In putting together yesterday’s post, I stumbled on something I hadn’t noticed previously.  In yesterday’s post I showed only New Zealand saving rates –  in particular, net national savings (ie savings of New Zealand resident entities, after allowing for depreciation) as a share of net national income.  The net national savings rate has picked up quite a bit in the last few years, although not to historically exceptional levels.

But here are the New Zealand and Australian net national savings rates plotted on the same chart.

net nat savings nz and aus

For the last couple of years, the net savings rate of New Zealanders has been higher than that of Australians.  I wouldn’t want to make very much of a couple of years data, and over, say, the last 25 years, the average savings rate of New Zealanders has still been a little lower than that of Australians.  But even that average gap has been much smaller over that period than over, say, the previous 20 years.

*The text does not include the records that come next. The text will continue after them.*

Relaxed structures: TiN

One point defect at a time was put into TiN: N vacancy; O interstitial; H interstitial. The perfect cell has 32 atoms. Its lattice was held, and the atoms relaxed.

A neutral H interstitial in TiN (Fm-3m), 32-atom cell, relaxed in r2SCAN (VASP):
{"group": "I-43m", "cell": {"a": 8.48}, "sites": [["H", "2a", 0, 0, 0], ["N", "8c", 0.1335, 0.1335, 0.1335], ["N", "24g", 0.124, 0.124, 0.6264], ["Ti", "8c", 0.1222, 0.1222, 0.8778], ["Ti", "24g", 0.1241, 0.3741, 0.6259]]}

A neutral H interstitial in TiN (Fm-3m), 32-atom cell, relaxed in PBEsol (VASP):
{"group": "I-43m", "cell": {"a": 8.413}, "sites": [["H", "2a", 0, 0, 0], ["N", "8c", 0.1324, 0.1324, 0.1324], ["N", "24g", 0.1242, 0.1242, 0.6262], ["Ti", "8c", 0.1231, 0.1231, 0.8769], ["Ti", "24g", 0.1242, 0.3742, 0.6258]]}

Relaxed point defects in Cu2CdSnTe2Se2 (C2)

Each is one defect in a periodic cell, named by the atoms that it adds and removes. Nearby atoms may have rearranged, and its site needn't be the most stable one. Unless it was free, the lattice is the bulk crystal's, which may come from another functional.

Cd in place of one Cu atom (Cd17Cu31Se32Sn16Te32, charge +1), relaxed in r2SCAN+rVV10:
128
Lattice="15.9454 0 -5.2922 10.5404 -12.04 5.4518 -10.5404 -12.04 -5.4518" pbc="T T T"
Cu 7.97 -15.091 -9.251
Cu 1.342 -12.07 -9.292
Cd 7.973 -9.034 -9.224
Se 6.179 -13.588 -8.636
Sn 4.031 -14.933 -8.05
Se 1.907 -13.557 -7.484
Se 8.534 -16.574 -7.442
Se 8.583 -10.683 -7.257
Cu 6.683 -12.118 -6.813
Te 4.914 -16.524 -5.961
Te -1.717 -13.521 -5.999
Te 11.519 -19.53 -5.925
Te 11.542 -13.532 -5.905
Te 4.902 -10.505 -5.945
Te 11.552 -7.503 -5.916
Cd 2.691 -12.155 -5.362
Cd -3.828 -9.193 -5.427
Cd 2.691 -6.123 -5.355
Cd 9.321 -15.157 -5.333
Cd 15.952 -12.141 -5.286
Cd 15.95 -6.124 -5.28
Cd 9.323 -3.105 -5.312
Cd 15.874 -0.159 -5.274
Cd 9.349 -9.088 -5.232
Te 0.491 -16.53 -4.785
Te -6.142 -13.524 -4.829
Te 0.492 -10.509 -4.783
Te 13.714 -22.543 -4.718
Te 7.112 -19.536 -4.747
Te 13.706 -16.511 -4.697
Te 7.111 -13.53 -4.727
Te 13.739 -10.511 -4.693
Te 7.109 -7.494 -4.723
Te 13.737 -4.49 -4.703
Cu 5.276 -21.101 -3.883
Cu -1.365 -18.075 -3.924
Cu 5.254 -15.065 -3.884
Cu -1.342 -12.079 -3.911
Cu 5.262 -9.052 -3.859
Cu -1.348 -6.044 -3.91
Cu 5.275 -3.036 -3.86
Cu 11.875 -18.082 -3.839
Cu 18.508 -15.065 -3.8
Cu 11.898 -12.071 -3.829
Cu 18.51 -9.057 -3.795
Cu 11.894 -6.047 -3.83
Se 3.503 -19.582 -3.27
Se -3.141 -16.567 -3.297
Se -3.109 -10.558 -3.278
Se 3.48 -7.543 -3.253
Se 10.105 -22.596 -3.219
Se 10.102 -16.568 -3.216
Se 3.484 -13.56 -3.25
Se 16.73 -13.56 -3.173
Se 10.12 -10.57 -3.189
Se 16.732 -7.547 -3.174
Se 10.113 -4.536 -3.214
Se 16.545 -19.432 -3.13
Sn 1.327 -20.893 -2.751
Sn 7.979 -23.969 -2.654
Sn -5.278 -17.931 -2.733
Sn 7.969 -17.932 -2.652
Sn 1.346 -14.919 -2.698
Sn -5.217 -11.963 -2.735
Sn 1.346 -8.908 -2.686
Sn 14.51 -20.973 -2.578
Sn 14.592 -14.916 -2.604
Sn 7.961 -11.91 -2.641
Sn 21.204 -11.915 -2.564
Sn 14.592 -8.898 -2.602
Sn 7.969 -5.88 -2.635
Sn 21.23 -17.88 -2.508
Se 5.85 -22.592 -2.079
Se -0.817 -19.581 -2.125
Se 5.856 -16.535 -2.084
Se -0.783 -13.566 -2.104
Se 5.827 -10.551 -2.066
Se -0.781 -7.537 -2.108
Se 5.827 -4.534 -2.065
Se 12.423 -19.571 -2.027
Se 19.062 -16.556 -1.991
Se 12.454 -13.564 -2.028
Se 19.074 -10.55 -1.992
Se 12.455 -7.54 -2.028
Cu 4.054 -18.023 -1.534
Cu -2.565 -15.075 -1.501
Cu 4.051 -12.063 -1.452
Cu -2.546 -9.058 -1.483
Cu 4.051 -6.049 -1.455
Cu 10.667 -21.106 -1.417
Cu 10.673 -15.073 -1.418
Cu 17.298 -12.063 -1.376
Cu 10.675 -9.046 -1.414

It isn’t a story you would typically hear from those who argue that savings behaviour is at the heart of New Zealand’s economic challenges.   Some will point to the compulsory private savings system now in place in Australia (phased in from 1992).  There is no easy way of assessing the counterfactual –  what if the system had never been introduced? –  but there is no obvious sign that the system has led to a lift in national savings rates in Australia, whether absolutely or relative to New Zealand.  Others will (rightly) highlight the big tax changes implemented here in the late 1980s which materially increased the tax burden on income earned by savers (in a way pretty inconsistent with the recommendations of a lot of economic theory).  I don’t think those changes were appropriate, or even fair, and would favour a less onerous regime.  But in the decades since the changes were made, our savings rates have been closer to those in Australia (where a less onerous tax regime applies as well) than they were in the earlier decades.

One policy change that may have made a difference is overall fiscal policy: the improvement in New Zealand’s overall fiscal position (reduction in general government debt) has been larger than that in Australia (largely reflecting the fact that we were in a bigger fiscal hole 25 or 30 years ago).   Higher average rates of public saving may have lifted average national savings rates to some extent.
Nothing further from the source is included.